Publications

Publication details [#55996]

Idström, Anna. 2012. Antlers as a metaphor of pride. What idioms reveal about the relationship between human and animal in Inari Saami conceptual system. In Idström, Anna and Elisabeth Piirainen, eds. Endangered Metaphors. (Cognitive Linguistic Studies in Cultural Contexts 2). John Benjamins. pp. 275–292.
Publication type
Article in book
Publication language
English
Language as a subject
Place, Publisher
John Benjamins

Annotation

Cognitive Metaphor Theory involves an assumption that the metaphorical patterns which systematically connect a source domain to a target domain stem from cognitive mapping: understanding and experiencing one thing in terms of another. The Inari Saami material collected from several sources does not support this assumption. Instead, this paper offers an alternative explanation for the systematic patterns of metaphors which are revealed through personal fieldwork and related research, based on both culture and cognition, in accordance with the Relevance Theory.

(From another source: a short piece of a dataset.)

Calculated properties

HfCo4Al8 (space group I4/mmm) | MACE-MPA-0 (machine-learned potential) | Hill-averaged shear modulus G_H: 83.91 GPa | Young's modulus E in the Hill approximation: 209.7 GPa | c11: 298.3 GPa | c12: 68.27 GPa | c13: 57.07 GPa | c33: 295.0 GPa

When a human adapts to his/her environment, the recurring patterns in this environment form image schemata in his/her mind. Communication is partly based on the activation of these schemata. In conventional Inari Saami metaphors, reindeer and wild animals are repeatedly mentioned to signify somebody’s behavior. People have paid much attention to the behavior of those animals, and thus they make vivid schemata. By activating such a schema, a speaker is able to convey an idea with an apt metaphor in a conversational situation. This implies that the listener must have a similar life-experience, i.e., cultural background, in order to interpret the metaphor as intended. The best metaphors are repeated and conventionalized. That is why idioms reveal something intimate about the culture of their speakers: they mirror the everyday human life in those days when people still lived in the harsh natural conditions of the wilderness around Lake Inari.